No Change to the Bullish Playbook

So far, the economy is moving as we expected:

  • Fed raised rates and remains hawkish (aka more rate hikes coming)
  • Trump’s economic sabre rattling is working. Canada folded this weekend and re-negotiated the NAFTA deal. That makes new trade deals with South Korea, Mexico and Canada. Even China started to show a little flexibility with some tariff reductions. The E.U. & China are playing for time: they want to see what happens after the elections. I don’t think this is the right strategy because the Canada deal provides Trump with all the ammo he needs to keep Congress in line with his trade approach.
  • Manufacturing and other aspects of the economy are very bullish. We saw the release of some business surveys (PMI, ISM) that underscored ongoing strength.
  • That’s the background for earnings releases in this upcoming quarter.

    However, there are reasons for concern. So let’s review the bricks in the “Wall of Worry” – how the market climbs without getting overly exuberant.

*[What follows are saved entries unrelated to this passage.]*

Computed properties of LaPdAs (P-6m2)

This crystal was derived from BaPdAs (P-6m2) by replacing Ba by La.

Structure relaxed by r2SCAN in the program VASP. Also run on that structure: G0W0@PBEsol (VASP) and RPA@r2SCAN (VASP). Relaxed separately: PBEsol (VASP).

Computing times, on virtual CPUs of a shared Intel Xeon server
Method | k-points | One run
r2SCAN (VASP) | 10×10×8 | not given
r2SCAN (GPAW) | 10×10×8 | 2.5 min on 2 CPUs
PBEsol (VASP) | 10×10×8 | not given
LAK (VASP) | 10×10×8 | not given
HSE06 (VASP) | 8×8×8 | not given
sX-LDA (VASP) | 8×8×8 | not given
G0W0@PBEsol (VASP) | 8×8×6 | not given
RPA@r2SCAN (VASP) | n/a | not given
One run is the wall time to compute the 3-atom cell from scratch, at fixed geometry with those k-points, plus any analysis of its bands, orbitals and charges, which differs between methods. HSE06 (VASP) takes its exact exchange from every second k-point along each axis. sX-LDA (VASP) takes its exact exchange from every second k-point along each axis. G0W0@PBEsol (VASP) takes its exchange and screening from every second k-point along each axis. The RPA's time for a cell covers about twenty starts of its program, on the primitive cell and several k-meshes, which count as one run.

The RPA's numerical error is about 5 meV per atom in a crystal with a clear gap and 15 in one without, or at times three times that, so it doesn't resolve smaller differences. The Fermi velocity is from interpolated bands, which at times puts it 10 to 20% too low. The density of states is a broadened average over interpolated bands, and can be 20% or more from the value at the Fermi level itself.

Property | Method and value
Formation energy (eV/atom) | r2SCAN gives −1.398, PBEsol gives −1.251, RPA@r2SCAN gives −1.305
Volume per atom (Å³) | r2SCAN gives 22.52, PBEsol gives 21.76
Bulk modulus (GPa) | r2SCAN gives 99, PBEsol gives 103
Density of states at E_F (states/eV per atom) | r2SCAN gives 0.28, G0W0@PBEsol gives 0.30, PBEsol gives 0.32
Shear modulus (GPa) | r2SCAN gives 42, PBEsol gives 43
Debye temperature from elasticity (K) | r2SCAN gives 272, PBEsol gives 275
Highest phonon at Γ (cm⁻¹) | PBEsol gives 216
Mean Fermi velocity (10⁵ m/s) | r2SCAN gives 3.2, G0W0@PBEsol gives 4.1, PBEsol gives 3.4

It has no band gap in r2SCAN. It has none in HSE06 or sX-LDA either.

At 0 K, PBEsol finds no imaginary vibration at the zone centre.

The crystal is hexagonal (P-6m2). Its primitive cell in POSCAR format:
LaPdAs
1.0
4.3805 0 0
-2.1903 3.7937 0
0 0 4.0652
As Pd La
1 1 1
Direct
0.6667 0.3333 0.5
0.3333 0.6667 0.5
0 0 0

  • End of tax cut benefits. The tax cuts drove up EPS and some investors may be looking out to Q1 of 2019 and wondering what comes next.
  • Rising costs of business: From higher interest rates to costlier steel and oil, margins are getting squeezed.
  • Peak Housing: A major wealth driver and contributor to the economy is the wealth effect from the housing boom. There are clear signs that the top is in. Let’s face it: interest rates have risen enough that affordability has dropped. And with rates likely to rise a further 100bps (or 1% point) in the next year, housing will just continue to slow.
  • End of the auto boom. Autos have been holding 17 million annualized units and not more for years. This means flat demand for aluminum, steel and other key components.
  • The key takeaway is the Federal Reserve is removing their punch bowl exactly when housing and autos are weakening – the two key drivers of the U.S. economy.